In Azerbaijan, Halloween is celebrated from the last days of October and sometimes it lasts until November. Therefore, if during this period you come across a pretty witch in a black hat and a broom in her hand, a charming vampire or a man carrying his own head on a tray on the street, do not panic and pass out, it's Halloween.
One of the Halloween parties has already been held on the Caspian Sea shore at Jumeirah Bilgah Beach Hotel on October 26. It included a concert, magic and comedy shows in the genre of stand-up, dances, entertainment events and various surprises.
Another Halloween event will be held in AF Hotel Aqua Park Complex on October 30 and in Baku Jazz Center on November 1.
Parties accompanied by music, fun contests and breathtaking costumes are not uncommon for Azerbaijani youth. A horrible costume is a required attribute of the Halloween, and the scarier the costume is, the better. On this day you can get a seemingly strange compliment like "You look terrible!" and do not take offense.
The variety of costumes strikes the imagination -- it's a dead bride, a troll, a headless horseman, bloodthirsty zombies, and many other characters.
Halloween has always been a holiday filled with mystery, magic and superstition.
Halloween's origins date back to the ancient Celtic festival of Samhain, marked in the end of summer, when the dark, cold winter begins - a time of the year that was often associated with human death. The Celts, who lived in the area that is now Ireland, the UK and northern France, 2,000 years ago, celebrated their New Year on November 1.
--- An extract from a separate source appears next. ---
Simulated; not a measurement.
{"formula": "Ti3O3N2", "space_group": "Cm", "property": "point defect", "of": {"defect": "Nb on Ti's site", "site": ["Ti", "2a", 0.73, 0, 0.8882]}, "method": {"name": "HSE06 supercell at one k-point, with the atoms held where r²SCAN left them after a search in PBEsol, and corrected for its size", "program": "VASP 6.6.1, with our DFT code for the band gap and the permittivities, and pydefect 0.10.1 for the correction"}, "notes": ["Only the nearest neighbours are listed, so longer bonds may be left out.", "In such a compound of Ti, HSE06's gap may be too wide as well as too narrow, and the levels' depths err with it.", "The remaining notes are on the crystal's structure and ground state.", "The gap in r²SCAN is typically 20 to 30% too narrow, by our tests."], "caution": "Some of these results are doubtful; see the notes after them.", "structure": {"cell": {"a": 9.812, "b": 3.777, "c": 9.899, "beta": 90.57}, "sites": [["Ti", "2a", 0, 0, 0], ["Ti", "2a", 0.0079, 0, 0.3932], ["Ti", "2a", 0.0652, 0, 0.6951], ["Ti", "2a", 0.675, 0, 0.1936], ["Ti", "2a", 0.7204, 0, 0.4966], ["Ti", "2a", 0.73, 0, 0.8882], ["O", "2a", 0.1121, 0, 0.1842], ["O", "2a", 0.5503, 0, 0.0184], ["O", "2a", 0.6155, 0, 0.6898], ["O", "2a", 0.8186, 0, 0.3256], ["O", "2a", 0.909, 0, 0.8215], ["O", "2a", 0.9099, 0, 0.559], ["N", "2a", 0.1694, 0, 0.8663], ["N", "2a", 0.1708, 0, 0.5209], ["N", "2a", 0.5591, 0, 0.3649], ["N", "2a", 0.8192, 0, 0.0599]], "relaxed_in": "r²SCAN", "starting_structure": "a calculated one from the Alexandria database"}, "values": {"host_band_gap_eV": 2.98, "stable_charges": [1, 0], "further_charges_may_be_stable": true, "transition_levels": [{"charges": "+1/0", "above_valence_band_eV": null, "below_conduction_band_eV": null}]}, "ground_state": {"method": "r²SCAN", "program": "our DFT code", "energy_above_hull_meV_per_atom": 36, "magnetic_order": "none"}, "notes_on_the_results": {"notes": ["Charges from +1 to −1 were calculated, in a supercell of 80 atoms whose images lie 9.8 Å apart. There, at one mean-value k-point, away from Γ, VASP relaxed twelve defect structures with PBEsol, and then, with r²SCAN, the best at each charge that the defect held. A relaxation stops, often at its first step in the second functional, once it is predicted to gain under 4 meV more in the first or 8 meV in the second, and that gain is counted. One that runs out of steps may have up to 50 meV left. The size correction (after Kumagai and Oba) uses a static permittivity of 26 to 57 by axis. Of three sites it is on the one that is lowest at a charge of +1, by 0.26 and 0.33 eV in PBEsol. Its other charges were started only there, and on another site its levels may differ. Of the six sites that Ti has, only three were calculated.", "VASP then ran HSE06 on two of the defect's structures and on the perfect cell, with the atoms held. Those are the states that were stable in r²SCAN or might become so, with any other spin that lay lowest in PBEsol but that neither of the two could hold, and the hybrid hasn't tested any other charge. The valence-band top is the perfect cell's highest level, moved by r²SCAN's step from its k-point to the true top, and the gap of 3.0 eV is HSE06's by our DFT code.", "A carrier is widely spread in the hybrid. In so small a cell its exchange with itself and the size correction then make its level too deep, so that isn't settled.", "As the Fermi level rises through the gap, the defect's charge goes from +1 to 0. (+1/0) isn't settled, and came out 2.86 eV above the valence-band top and 0.12 eV below the conduction-band bottom. No negative state was found to be stable in the gap (but no starting structure put a second electron into the first one's distortion).", "Counting from the valence-band top, the study from r²SCAN's energies, in the same gap, has (+1/0) at 2.85 eV. That study's energy at a charge of 0 isn't plain r²SCAN's, whose self-interaction tends to spread a carrier. The trapped electron's energy is taken from its orbital, as calculated in the same structure without that carrier. Not all of that study's levels are settled.", "At a charge of +1, it has 3 O at 1.92 to 2.31 Å and 3 N at 1.93 to 2.01 Å, where Ti had 3 O at 1.88 to 2.25 Å and 3 N at 1.90 to 1.99 Å. At a charge of 0, with one unpaired electron and 32% of the atoms' spin on one Ti, it has 3 O at 1.93 to 2.32 Å and 3 N at 1.93 to 2.02 Å, where Ti had 3 O at 1.88 to 2.25 Å and 3 N at 1.90 to 1.99 Å.", "At a charge of 0 a carrier has a wide orbital, which in so small a cell gains up to 0.14 eV too much by exchange with itself, so it may be bound that much less.", "Where Nb has a partly filled d or f shell, its levels are less sure, since its structures and spins come from semilocal functionals, and a hybrid too can misplace such a shell. At a charge of −1 the extra electrons spread widely from each of the search's usual starting structures that settled in PBEsol, whose conduction band lies too low. So four distorted starting structures were relaxed again at a k-point where that band lies 0.06 eV higher. None gave a settled structure with those electrons localised in the gap. A DX centre isn't ruled out.", "The remaining notes are on the crystal's structure and ground state.", "Another structure of this formula, one from the Materials Project in space group Cm too but with its atoms arranged differently, lies 26 meV per atom below the crystal."], "on_the_method": {"known_error": "Twenty donors' levels were 0.13 eV from measured ones on average, but the eight deeper than 0.1 eV were 0.3 off and the worst 1.2."}}, "run_times": {"this_property": ["Our DFT code, r²SCAN single point (16 atoms, 48 k-points): 12 s on 4 vCPUs (AMD EPYC).", "Our DFT code, HSE06 single point with band energies (16 atoms, 60 k-points, bands at 4 k-points): 2.1 min on 16 vCPUs (AMD EPYC).", "Our DFT code, r²SCAN single point with band energies (16 atoms, 108 k-points, bands at 4 k-points): 21 s on 4 vCPUs (AMD EPYC).", "Our DFT code, r²SCAN DFPT Γ-point phonons, permittivity and Born charges with their ground state (16 atoms, 80 k-points, further k-points of its own for the field's response): 61 s on 16 vCPUs (AMD EPYC).", "pydefect, finite-size charge corrections, 22 runs: 2 to 3 s each on 4 vCPUs, summing to 49 s.", "Its runs, timed or not, include those on the perfect crystal, and the semilocal search for the defect's structures."]}}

Celts believed that on the night before the New Year, the boundary between the worlds of the alive and the dead became blurred. On the night of October 31 they celebrated Samhain, when it was believed that the ghosts of the dead returned to earth.
Another feature of this holiday is the tradition of "trick-or-treating". The American Halloween tradition of "trick-or-treating" probably dates back to the early All Souls' Day parades in England. During the festivities, poor citizens would beg for food and families would give them pastries called "soul cakes" in return for their promise to pray for the family's dead relatives.
Nowadays, "trick-or-treating" is a customary practice for children on Halloween in many countries. Children in costumes travel from house to house in order to ask for treats such as candy (or, in some cultures, money) with the question "Trick or treat?". The "trick" is a (usually idle) threat to perform mischief on the homeowners or their property if no treat is given to them.